* _Directions_: Using the text on red-dot brightness and shooting, explain in one to three sentences why shining a handheld flashlight from behind the gun was useful with irons but is a problem with the Dot.

* _Text section_:
----------------
I've found the same thing. If I'm bullseye shooting for precision, I do exactly what you described. I also *gasp* pin the trigger. The slow, deliberate actions make it easier to be consistent and repeatable, and the better-defined dot with clear edges makes it easier to consistently place it in exactly the same spot on the target.

I have an astigmatism, so when I bump up the brightness, the Dot starts to flare a bit. For carry and practical shooting, I leave it cranked up near the top of the brightness scale, and just leave it there all the time. It makes for faster and easier dot acquisition, my focus is on the target anyway, not the dot, so there's no need for precise edge definition. I've also found that even on the higher brightness it's not overpowering my flashlight...and if it's truly pitch black you're not going to get absolute precision anyway.

A few weird lighting issues I've found with the Dot:

When shooting towards the setting sun, the glare has caused "false" or "ghost" dots in the window. If you use these as your aiming point instead of the actual projected dot, that's a problem...it'll send rounds off target. This isn't something that adjusting the brightness is going to fix.

Some handheld flashlight techniques that involve shining the light from behind the gun are a problem. With irons these techniques were useful because the light illuminated your sights, but projecting a 500-1000 lumen light onto the back of the optic can blow out the dot and make it impossible to see. Not the end of the world...just use different techniques...but it's something to be aware of.
----------------
* _Extracted material_:

Compound	Symmetry	System	Functional	E_f [eV]
Sc4GaTe2Se	P2/m, monoclinic	neutral Te vacancy (site 1 of 2), 32-site supercell, all Δμ = 0 relative to the elemental phases	SevenNet-0 (machine-learned potential)	3.17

DFT results

GdRh₂Si₂ (#139) by r2SCAN => formation enthalpy -1.17 eV atom⁻¹
tungsten(VI) oxytetrafluoride (#2) by r2SCAN0 => volume per atom 14.8 Å3/atom; vs observed: WOF4 (C2/m): volume = 14.86 Å³/atom (diffraction)
1T-hafnium(IV) telluride by MS2 => longitudinal wave velocity vl 2.27 km/s, shear wave velocity 1.49 km/s, TD 149 K
Cu₆La₄MnS₁₀ (#2) by SCAN => cell parameter a 6.590 Å, b 7.285 Å, cell parameter along the c axis 8.815 Å, angle between the b and c axes 83.54 °, beta 74.24 °, angle between the a and b axes 89.80 °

Crystal  Space group  Case  Functional  Result  experiment
TiNb$_2$TaC$_4$  P2/m, no. 10  (010) plane strained biaxially by +1.6%  rSCAN  density of states within about 0.2 eV of the Fermi level 0.333 states/eV per atom  -
InGa$_4$AlN$_6$  Cm, no. 8  (010) plane strained biaxially by -2%  PET-OMat-S (machine-learned potential)  volume 12 Å³/atom  -
InP  -  -  LAK  volume 27 Å³/atom  volume 25.27 Å³/atom (diffraction)
In$_3$GaP$_4$  R3m, no. 160  (0001) plane strained biaxially by -2.4%  LAK  mean electron effective mass 0.15 m_e  -
AlVC$_2$  P3m1, no. 156  uniaxial strain ε = -2% along [0001]  GGA-PBEsol  largest spin moment on one atom 0.306 μB; energy relative to the unstrained cell 3.426 meV/atom; uniaxial stress, positive in tension -5.299 GPa  -
Ti$_3$Pt$_3$Ge$_2$Si  P3m1, no. 156  (0001) plane strained biaxially by +0.5%  PET-OMat-S (machine-learned potential)  energy relative to the unstrained cell 0.799 meV/atom; mean in-plane stress, positive in tension 1.437 GPa  -
ZnSiPAs  R3m  -3% biaxial strain in the (0001) plane, other dimensions held  GGA-PBE  mean distance to the nearest neighbour 2.317 Å; shortest distance from As to its first shell of neighbours 2.286 Å; longest distance from As to its first shell of neighbours 2.340 Å  -
Rb2KVF6  Fm-3m  -2.4% uniaxial strain along [111]  GGA-PBEsol  net magnetic moment 0.2 μB/atom  -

Simulation summary

Calculations on a 2D sheet of ordered W0.5Mo0.5SeTe (space group Pm) (1L nanosheet) with rev-vdW-DF2 yield an IP of 5.12 eV.

With DFT (PBEsol), we obtain for ordered Na2Si0.5Ge0.5S2O (space group Cm) (remark: doubtful: it includes the strain energy of another functional's geometry) a heat of formation of -1.35 eV/atom.

With DFT (PBE), we obtain for the PtRu2GaAl2 (100) surface (space group Cmmm) (4.2 Å thin film) a surface energy σ of 1.99 J/m².

With DFT (PBE), we obtain for the (110) surface plane of disilicon dinitride oxide (Si2N2O) (space group Cmc21) (14.2 Å thin film) a surface energy σ of 1.81 J/m².

With DFT (PBE), we obtain for a (110) film of NiFe (about 9 Å thick ({100} on the underlying cubic axes), with Mn for the outermost Fe) a N(E) within ~0.2 eV of EF of 0.803 states/eV per atom and a maximum atom-resolved spin moment of 3.797 μB.

With DFT (PBE), we obtain for CaCdSbI (space group Pmm2) a unit cell dimension a of 4.975 Å, a lattice parameter b of 5.366 Å, a c-axis lattice parameter of 6.737 Å, a crystallographic density Dx of 3.704 g/cc, an average nearest-neighbor distance of 2.924 Å and an average distance between Sb and its 4 nearest neighbours of 2.918 Å.

With hybrid DFT (HSE06), we obtain for CuPN2 (space group I-42d) a calculated Eg^dir of 3.687 eV.

Calculations on Au at the Pt position in fluorite-type PtGa2 (sublattice concentration 1/8) with DFT (LDA) (remark: doubtful) yield a N(E) within ~0.4 eV of EF of 0.435 states/eV per atom.

With rigid-ion Morse (force field), we obtain for the ordered Sr0.5Ca0.5O (11-20) surface (space group P-6m2) (6.8 Å thin film) a surface energy σ of 1.12 J/m².

Calculations on a neutral Ir-on-Al antisite in Ir3Al (space group Pm-3m) (32-atom cell, Ir-rich) with TPSS (remark: doubtful: it includes the strain energy of another functional's geometry) yield a formation energy of -0.63 eV.

With DFT (PBEsol), we obtain for Si at the Bi position in In3AlAs3Bi (space group Amm2) (sublattice concentration 1/4) a substitution energy of 0.06 eV.

With PET-MAD-S 1.6+D3(BJ) (machine-learned potential), we obtain for zinc silicon nitride (ZnSiN2) (space group R3m) an atomic volume of 10.3 A^3/atom.

With DFT (PBEsol), we obtain for Zr2CN (space group R-3m) a N(E) within ~0.2 eV of EF of 0.252 states/eV per atom and a ⟨vF⟩ of 8.175 10⁵ m/s.

Calculations on Cu at the Mg position in ordered Mg0.25Zn0.75O (space group P3m1) (sublattice concentration 1/4) with PET-OMat-S (machine-learned potential) yield a substitution energy of 4.89 eV.

Calculations on Ta at the W position in NbWS2Se2 (space group P3m1) (sublattice concentration 1/4) with PBE+D3(BJ) yield a unit cell dimension a of 3.309 Å, a c-axis lattice parameter of 12.27 Å, an avg. dopant–NN distance (6 neighbors) of 2.516 Å and a relative change in mean atomic volume of 1.125 %.

Calculations on CdSnI4 (space group C2/m) with rev-vdW-DF2 yield a crystallographic density Dx of 5.320 g/cc, an average nearest-neighbor distance of 3.060 Å, a unit cell dimension a of 14.08 Å, a lattice parameter b of 4.354 Å, a c-axis lattice parameter of 7.652 Å and a β angle of the conventional unit cell of 100.5 degrees.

DFT results

Calculations on In6AgZnAu4Y4Ca2 [No. 44] with DFT-r2SCAN yield a mean Zn–neighbor distance (9 nearest neighbors) of 2.932 Å.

crystal & symmetry & system & functional & remark & conduction-band effective mass [m_0] \\
\hline
LiAgGe$_2$ & No. 187 & - & HSE12 & - & 0.44 \\
MgHgZnTe$_3$ & No. 44 & +5.4% shear strain between [010] and [001] & TPSS & - & 0.08 \\
In2Tl2Al3P7 & R3m & - & DFT (r2SCAN) & - & 0.08 \\
bismuth sodium titanate (NaBiTi$_2$O$_6$) & No. 146 & +2.4% biaxial strain in the (0001) plane, other dimensions held & DFT (LDA) & - & 0.95 \\
SrClI & C2/m & on the lattice of CaClI & r2SCAN+D3(BJ) & - & 0.62 \\
Mg$_2$AuInS$_4$ & No. 121 & +2% biaxial strain in the (001) plane & DFT (r2SCAN) & - & 0.20 \\
osmium(VIII) oxide (OsO$_4$) & No. 121 & at 2 GPa & rSCAN & - & 1.78 \\
Cu2MnZrS4 & Fmm2 & - & hybrid DFT (HSE06) & - & 0.65 \\
Cd$_6$S$_5$Se & No. 160 & at 2 GPa & DFT (PBEsol) & - & 0.10 \\
Ta2O5 & C2/m & +1.6% uniaxial strain along [001] & DFT (r2SCAN) & doubtful: it relaxed to a cell whose proportions differ from the given one's by over 8% & 0.76 \\
carbon dioxide (CO$_2$) & No. 205 & at 8 GPa & r2SCAN+D3(BJ) & doubtful & 1.43 \\
CdSr$_2$O$_3$ & No. 12 & - & DFT (r2SCAN) & - & 0.32 \\
LiHg$_2$InSe$_2$S$_2$ & No. 81 & +1% biaxial strain in the (001) plane & rSCAN & - & 0.14 \\
Ga$_3$AlN$_4$ & No. 8 & - & LAK & - & 0.23 \\
C$_{20}$H$_{17}$ClN$_2$O$_4$ & No. 1 & at 3 GPa & rVV10 & doubtful & 5.15 \\
WMo$_3$S$_2$Te$_6$ & No. 44 & +1.5% biaxial strain in the (010) plane & rev-vdW-DF2 & - & 0.63 \\
C$_2$H$_4$O$_2$SSe & No. 7 & at 6 GPa & rVV10 & - & 0.79 \\
IrPTe & P21/c & - & mBEEF & - & 0.69 \\
Mg2AgAlTe4 & I-42m & - & DFT (LDA) & - & 0.13 \\
In$_4$Ga$_2$Se$_5$S & No. 156 & +2.4% uniaxial strain along [1-100] & r2SCAN+D3(BJ) & - & 0.13 \\
YNaGe$_2$S$_4$ & No. 10 & - & SCAN+rVV10 & doubtful & 0.60 \\
BWO (Bi$_2$WO$_6$) & No. 12 & -2% biaxial strain in the (100) plane & DFT (r2SCAN) & - & 2.02 \\
C$_8$H$_{12}$S$_4$ & No. 2 & at 1.5 GPa & r2SCAN+D4 & doubtful & 2.06 \\
Ca$_2$CdPSb & No. 36 & +1% uniaxial strain along [100], other dimensions held & DFT (PBEsol) & doubtful & 0.16 \\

Calculated properties

[r2SCAN+rVV10] monoclinic Hf2Te5 (#11): V/N = 30.4 Å³ per atom
[r2SCAN] tetragonal Ta2ReSi (#86), spin polarisation off: V/N = 15.9 Å³ per atom
[r2SCAN] orthorhombic MnMoO4 (#62): V/N = 14.0 Å³ per atom; vs observed: MnMoO4 (C2/m): volume = 14.23 Å³/atom (diffraction)
[r2SCAN+rVV10] tetragonal ZnGaAlSe4 (#82): V/N = 23.7 Å³ per atom
[r2SCAN] tetragonal LiFe2Ga4 (#139): V/N = 14.3 Å³ per atom
[r2SCAN] monoclinic RbInGeCl6 (#4): V/N = 32.7 Å³ per atom
[HSE06] monoclinic P3NO9 (#9): V/N = 12.8 Å³ per atom
[r2SCAN+rVV10] AgMo(PO4)F2 (P212121): V/N = 12.6 Å³ per atom
[r2SCAN+rVV10] tetragonal CuSnP (#129): V/N = 18.5 Å³ per atom
[r2SCAN] orthorhombic Cd2Zn3O5 (#36): V/N = 12.4 Å³ per atom
[r2SCAN] Zr3Ti3Cr6Ge5Si (P-62m): V/N = 15.8 Å³ per atom
[r2SCAN+U] CuCd2O3 (P21/c): V/N = 11.9 Å³ per atom
[r2SCAN+rVV10] hexagonal Ba5Bi3 (#193): V/N = 44.1 Å³ per atom
[r2SCAN] triclinic SrYGaTe4 (#2): V/N = 36.7 Å³ per atom
[r2SCAN] orthorhombic BaIr2O5 (#74): V/N = 13.5 Å³ per atom
[r2SCAN] tetragonal W3Ge2 (#139): V/N = 15.3 Å³ per atom
[r2SCAN] cubic Nb3Fe2CoB (#227): V/N = 13.9 Å³ per atom
[r2SCAN] rhombohedral ScRh3O6 (#148): V/N = 10.8 Å³ per atom
[r2SCAN] tetragonal KNa13LaTcSi4O20 (#82): V/N = 13.3 Å³ per atom
[r2SCAN] orthorhombic Nb7B2 (#59): V/N = 15.1 Å³ per atom
[r2SCAN] tetragonal FePd6Au (#123): V/N = 15.0 Å³ per atom
[r2SCAN+U] cubic LiCu4AlO8 (#216): V/N = 9.6 Å³ per atom
[r2SCAN] CoAlO3 (R32), no spin: V/N = 8.5 Å³ per atom
[r2SCAN+rVV10] orthorhombic Sc2Si2N4Se (#38): V/N = 13.5 Å³ per atom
Crystal, Case, Theory, Remark, Harmonic wavenumber [cm-1]
Si(110) covered with hydrogen except at the reacting site, "band of the wag of NH2 bonded to Si (mixed with the motion of the slab's own bonds; one mode per cell) at the reacting site after the step NH3(g) → NH2* + H* (at two bonded surface atoms (bare Si and bare Si)), simulation cell of 1.3 nm²", PBEsol, the product may have lower forms, 444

{"compound": "SrAuP", "space_group": "Cmc2_1, orthorhombic", "method": "DFT-PBEsol", "cell volume per atom [Å3/atom]": 23.9}
{"compound": "Sc2CoRuC4", "space_group": "P-4m2", "method": "r2SCAN+rVV10", "cell volume per atom [Å3/atom]": 10.8}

Q: What does r2SCAN ΔSCF on r2SCAN+rVV10 geometries give for a surface Hf atom (bonded to 6 O, and to C of the adsorbate; 0.8 Å below the adsorbate-free surface's top heavy atom) beside intact adsorbed AlEt3 on bare monoclinic HfO2(-111) (coverage 0.76 per nm²) (remark: its lab check passed, but had no case like this; less sure for a transition metal in a compound)?
A: The Hf 4f7/2 core-level shift with respect to the substrate line is 0.04 eV, the Hf 4f7/2 core-level shift excluding final-state screening, relative to the same line of the substrate is 0.05 eV and the ΔBE_final(Hf 4f7/2) vs. substrate peak is -0.01 eV.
Simulation summary

Task: estimate the HISS result for orthorhombic Ge$_{2}$Si$_{5}$C [Pmm2, no. 25] (remark: without LO-TO splitting).
Answer: highest zone-center phonon frequency 756 cm-1

Task: estimate the PET-MAD-S 1.6 (machine-learned potential) result for rhombohedral PbIn$_{2}$CaCl$_{6}$ [R3, no. 146] (remark: without LO-TO splitting).
Answer: highest zone-center phonon frequency 250 cm-1

Task: estimate the HSE06 result for tetragonal Pt$_{2}$MnSc [I4/mmm, no. 139] (keeping the TiMnPt$_{2}$ lattice) (remark: without LO-TO splitting).
Answer: highest zone-center phonon frequency 312 cm-1

Q: What does r2SCAN+D3(BJ) give for monoclinic PNO$_{2}$Br$_{6}$ [C2/m, no. 12] (remark: without LO-TO splitting)?
A: The highest zone-center phonon frequency is 2381 cm-1.

Task: estimate the MACE-MPA-0 (machine-learned potential) result for cubic Hf$_{3}$MgP$_{4}$ [Pm$\bar{3}$m, no. 221] (remark: without LO-TO splitting).
Answer: highest zone-center phonon frequency 320 cm-1

Task: estimate the PBEsol result for tetragonal CuRu$_{2}$NbMo$_{2}$ [P4mm, no. 99] (remark: without LO-TO splitting).
Answer: highest zone-center phonon frequency 226 cm-1

Q: What does PBEsol give for rhombohedral TlYS$_{2}$ [R$\bar{3}$m, no. 166] (keeping the YTlSe$_{2}$ lattice) (remark: without LO-TO splitting)?
A: The highest zone-center phonon frequency is 240 cm-1.

Task: estimate the vdW-DF-cx result for hexagonal MoTe$_{2}$ (+3.6% [11$\bar{2}$0]/[0001] shear strain) (remark: without LO-TO splitting).
Answer: highest zone-center phonon frequency 292 cm-1
In experiments on unstrained MoTe2 (P63/mmc), the highest zone-centre phonon is 290 cm⁻¹ (micro-Raman).

Task: estimate the MACE-MPA-0 (machine-learned potential) result for tetragonal Pb$_{4}$GeTe$_{5}$ [I4/mmm, no. 139] (remark: without LO-TO splitting).
Answer: highest zone-center phonon frequency 143 cm-1

Q: What does GFN1-xTB (tight binding) give for tetragonal Al$_{2}$GaIn$_{2}$P$_{5}$ [I$\bar{4}$m2, no. 119] (remark: without LO-TO splitting)?
A: The highest zone-center phonon frequency is 386 cm-1.

Task: estimate the HSE06 result for In2Al2PAs3 [P3m1] (+2.4% biaxial strain in the (10-10) plane, other dimensions held) (remark: without LO-TO splitting).
Answer: highest zone-center phonon frequency 403 cm-1

Q: What does MACE-MPA-0 (machine-learned potential) give for tetragonal Al$_{5}$CoLa [P4/mmm, no. 123] (under 1.5 GPa pressure) (remark: without LO-TO splitting)?
A: The highest zone-center phonon frequency is 373 cm-1.

Q: What does MACE-MPA-0 (machine-learned potential) give for CuMgO2 [#123] (remark: without LO-TO splitting)?
A: The highest zone-center phonon frequency is 684 cm-1.

Q: What does r²SCAN give for epsilon-TaN [P$\bar{6}$2m, no. 189] (+1.6% biaxial (0001) strain at constant perpendicular cell length) (remark: without LO-TO splitting)?
A: The highest zone-center phonon frequency is 649 cm-1.

Task: estimate the N12 result for rhombohedral ZnMgLi$_{2}$H$_{6}$ [R3, no. 146] (under 3 GPa pressure) (remark: without LO-TO splitting).
Answer: highest zone-center phonon frequency 1517 cm-1

Task: estimate the PBEsol result for monoclinic BiZnS$_{2}$I [C2/m, no. 12] (remark: without LO-TO splitting).
Answer: highest zone-center phonon frequency 297 cm-1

Task: estimate the r²SCAN+D4 result for O substituting for P (site 4 of 7) in In4Al3P7 (space group R3m) (1 in 21) (remark: doubtful: the moment doesn't fit the electron count, so bands are partly filled on this k-mesh).
Answer: total spin magnetic moment of the cell 0.875 μ_B and maximum spin magnetic moment on a single atom 0.054 μ_B

Task: estimate the HSE result for Ag₄Sr₂Te₃S (space group Amm2).
Answer: calculated VBM–CBM gap 1.33 eV

Task: estimate the r²SCAN result for Hf substituting for Zr in gamma-ZrH (space group P42/mmc) (25% Hf).
Answer: cell length a 3.239 angstrom, c 4.922 angstrom, average distance from the impurity site to the 4 nearest atoms 2.012 angstrom and relative change in mean atomic volume -1.616 %

Task: estimate the HSE result for the (100) facet of Al₂Ga₃Sb₅ (space group C2) (thickness t = 14.5 Å).
Answer: IP 5.14 eV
Computed values

crystal & symmetry & theory & PBEsol high-frequency dielectric constant \\
\hline
CsNaPdP2 & Cmcm & PBEsol, on the structure from r²SCAN+rVV10 & 10.04 \\
LiSbTe2 & R-3m, rhombohedral & PBEsol, on the structure from r²SCAN+rVV10 & 19.77 \\
NiSi3P4 & I-42m & PBEsol, on the structure from r²SCAN & 18.68 \\
Cu3NbSe2S2 & Cmm2, orthorhombic & PBEsol, on the structure from r²SCAN+rVV10 & 7.35 \\
CsPb2S2F & Cm, monoclinic & PBEsol, on the structure from r²SCAN & 8.49 \\
K4Po3 & R-3m, rhombohedral & PBEsol, on the structure from r²SCAN+rVV10 & 5.26 \\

Within r2SCAN, an atomically thin sheet of PbS is found to have an ionization potential of 4.60 eV. Within PBEsol, an atomically thin sheet of Bi2S3 (strained +1.2% along both in-plane axes) is found to have an ionization potential of 6.43 eV. An atomically thin sheet of HfSSe was studied in BLYP+SOC, where its ionization potential equals 5.36 eV. Within AM05, an atomically thin sheet of VReS4 is found to have an ionization potential of 5.72 eV. An atomically thin sheet of MoTe2 (+4.5% in-plane uniaxial strain perpendicular to the shortest lattice vector, other dimensions fixed) was studied in PBEsol, where its ionization potential equals 4.99 eV. Within PBE, an atomically thin sheet of WMo3SSe7 (strained -1% along both in-plane axes) (remark: doubtful) is found to have an ionization potential of 5.35 eV. Within PBEsol, a sheet of Pt3TeSSe4 (+1.6% uniaxial strain along a shortest lattice vector, other dimensions held) (remark: doubtful) is found to have an ionization potential of 5.80 eV. A sheet of HfSnSeS3 (+1.6% uniaxial strain in its plane, at right angles to a shortest lattice vector) was studied in HSE06, where its ionization potential equals 7.02 eV.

First-principles data

InAs/GaSb(001) heterojunction / r2SCAN / valence-band edge of InAs above that of GaSb -0.40 eV / conduction-band edge of InAs above that of GaSb -0.78 eV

Task: estimate the PBEsol result for MoNiGa [I4mm, No. 107] (remark: without LO-TO splitting).
Answer: highest phonon wavenumber at q = 0 (without LO–TO splitting) 243 cm-1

When the gas-phase dissociative electron attachment e⁻ + GeH3(OiPr) → GeH2(OiPr) + H⁻ is calculated with B2GP-PLYP-D3(BJ)//ωB97X-D3(BJ) (remark: not checked against measurements), the thermochemical threshold energy at 0 K is 2.92 eV.

We ran B2GP-PLYP-D3(BJ)//ωB97X-D3(BJ) on the gas-phase dissociative electron attachment e⁻ + TiMeF3 → TiF3 + CH3⁻ (remark: not checked against measurements) and found that its thermochemical threshold energy at 0 K is 2.48 eV.

We ran B2GP-PLYP-D3(BJ)//ωB97X-D3(BJ) on the gas-phase dissociative ionization e⁻ + MoO2(OMe)2 → MoO2(OMe)⁺ + OCH3 + 2 e⁻ (remark: not checked against measurements) and found that its thermochemical threshold energy at 0 K is 12.59 eV.

When the ionizing electron–IrH(CO)2 collision in the gas phase that yields the IrH(CO) cation, a neutral CO fragment and 2 free electrons is calculated with CCSD(T)//ωB97X-D3(BJ) (remark: not checked against measurements), the thermochemical threshold energy at 0 K is 10.35 eV.

We ran B2GP-PLYP-D3(BJ)//ωB97X-D3(BJ) on TeOF3⁻ formation by electron attachment to gas-phase TeOF4 with loss of a neutral fluorine atom (remark: not checked against measurements) and found that its thermochemical threshold energy at 0 K is -1.63 eV.

We ran PBE0-D3(BJ)//ωB97X-D3(BJ) on the gas-phase dissociative ionization e⁻ + LaCl2(SMe) → LaCl2⁺ + SMe + 2 e⁻ (remark: not checked against measurements) and found that its thermochemical threshold energy at 0 K is 9.60 eV.

When the gas-phase dissociative electron attachment e⁻ + ZnCl(OEt) → Zn(OEt) + Cl⁻ is calculated with PBE0-D3(BJ)//ωB97X-D3(BJ) (remark: not checked against measurements), the thermochemical threshold energy at 0 K is 0.90 eV.

We ran PBE0-D3(BJ)//ωB97X-D3(BJ) on the gas-phase dissociative electron attachment e⁻ + Ni(CO)3(PH3) → Ni(CO)2(PH3)⁻ + CO (remark: not checked against measurements; the double hybrid and the other functionals disagree) and found that its thermochemical threshold energy at 0 K is 0.58 eV.

When the gas-phase reaction e + TeO → Te⁺ + O + 2e is calculated with PBE0-D3(BJ)//ωB97X-D3(BJ) (remark: not checked against measurements), the thermochemical threshold energy at 0 K is 12.67 eV.

When the gas-phase DEA reaction GeH2F + e⁻ → GeHF + H⁻ is calculated with PBE0-D3(BJ)//ωB97X-D3(BJ) (remark: not checked against measurements), the thermochemical threshold energy at 0 K is 1.28 eV.

When the gas-phase dissociative ionization e⁻ + ZnCl2(py) → ZnCl2⁺ + pyridine + 2 e⁻ (py: pyridine) is calculated with ωB97M-V//ωB97X-D3(BJ) (remark: not checked against measurements), the thermochemical threshold energy at 0 K is 12.83 eV.

When the gas-phase ion-pair formation e⁻ + 1-C4H8 → C2H5⁺ + C2H3⁻ + e⁻ (parent molecule: 1-butene) is calculated with CCSD(T)//ωB97X-D3(BJ) (remark: not checked against measurements), the thermochemical threshold energy at 0 K is 11.64 eV.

DFT results

* AuAl3In2Se8 (space group P-4), in the AgAl3In2Se8 lattice: DFT-PBEsol onset of strong absorption (10 per μm) 2.231 eV, reflectance at 589 nm 29.09 %, refractive index at 589 nm 3.290, extinction coefficient at 589 nm 0.392, refractive index at 193 nm 1.889, extinction coefficient at 193 nm 2.230
* ordered TaW4.5Mo0.5 (space group P-3m1), -0.8% equibiaxial strain in (11-20): DFT-r2SCAN lattice constant a 4.484 Å, lattice constant c 10.99 Å, density 18.20 g/cm³, mean distance to the nearest neighbour 2.724 Å, shortest distance from Mo to its first shell of neighbours 2.709 Å, longest distance from Mo to its first shell of neighbours 2.756 Å
* Co4Pt5Cu (space group P4/mmm), +1% biaxial strain in the (001) plane: EAM (force field) volume 12.9 Å³/atom
* BiO2 (space group C2/c): DFT-r2SCAN volume 14.3 Å³/atom; vs observed: volume = 13.98 Å³/atom (diffraction)
* Mn2Ag3 (space group I4/mmm): MACE-MPA-0 (machine-learned potential) (remark: not the ground state) bulk modulus 91 GPa
* Li2Bi2O2SSe (space group P4mm): DFT (LDA) volume 16.2 Å³/atom
* MgPbSnTe3 (space group P3m1): MACE-MPA-0 (machine-learned potential) bulk modulus 40 GPa
* CdHgZn2Se4 (space group Pm): CAM-B3LYP computed band gap 3.80 eV
* GdYIn2Al4 (space group P4/mmm): DFT-PBEsol lattice constant a 4.378 Å, lattice constant c 8.574 Å, density 5.899 g/cm³, mean distance to the nearest neighbour 3.063 Å
* ZnAl2SnO6 (space group R3): MACE-MPA-0 (machine-learned potential) shear modulus (Hill average) 85.13 GPa, Young's modulus (Hill average) 221.2 GPa, elastic constant C11 341.0 GPa, elastic constant C12 151.6 GPa, elastic constant C13 95.40 GPa, elastic constant C33 298.0 GPa
* Mg2ZnCdSeTe3 (space group Pm): DFT-PBEsol mean electron effective mass 0.13 m_e
* Pd5Sn (space group Pmmn), in the Pd5Al lattice: WC density of states within about 0.4 eV of the Fermi level 0.711 states/eV per atom
* HfZn3AlGa2 (space group P1): DFT-r2SCAN formation energy -0.18 eV/atom
* NaLa2TlSe3S (space group P1): DFT-PBEsol formation energy -1.57 eV/atom
* LiScTi2O6 (space group R3): DFT-PBEsol mean electron effective mass 1.63 m_e
* C6Al2Cl10N2S4 (space group P-1), at 6 GPa: PET-MAD-S 1.6+D3(BJ) (machine-learned potential) volume 17.2 Å³/atom; vs observed: C6Al2Cl10N2S4 (P-1) at ambient pressure: volume = 22.63 Å³/atom (293 K, diffraction)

MgZnAl4Se8 (space group F-43m) / DFT-r2SCAN (remark: doubtful: it includes the strain energy of another functional's geometry) / energy relative to the composition-weighted average of ZnAl₂Se₄ and MgAl₂Se₄ in their Fd3̄m forms: 1.930 meV atom⁻¹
----------------
* _Output for this task_: With irons, the light from behind the gun illuminated the sights. With the Dot, projecting a 500-1000 lumen light onto the back of the optic can blow out the dot and make it impossible to see.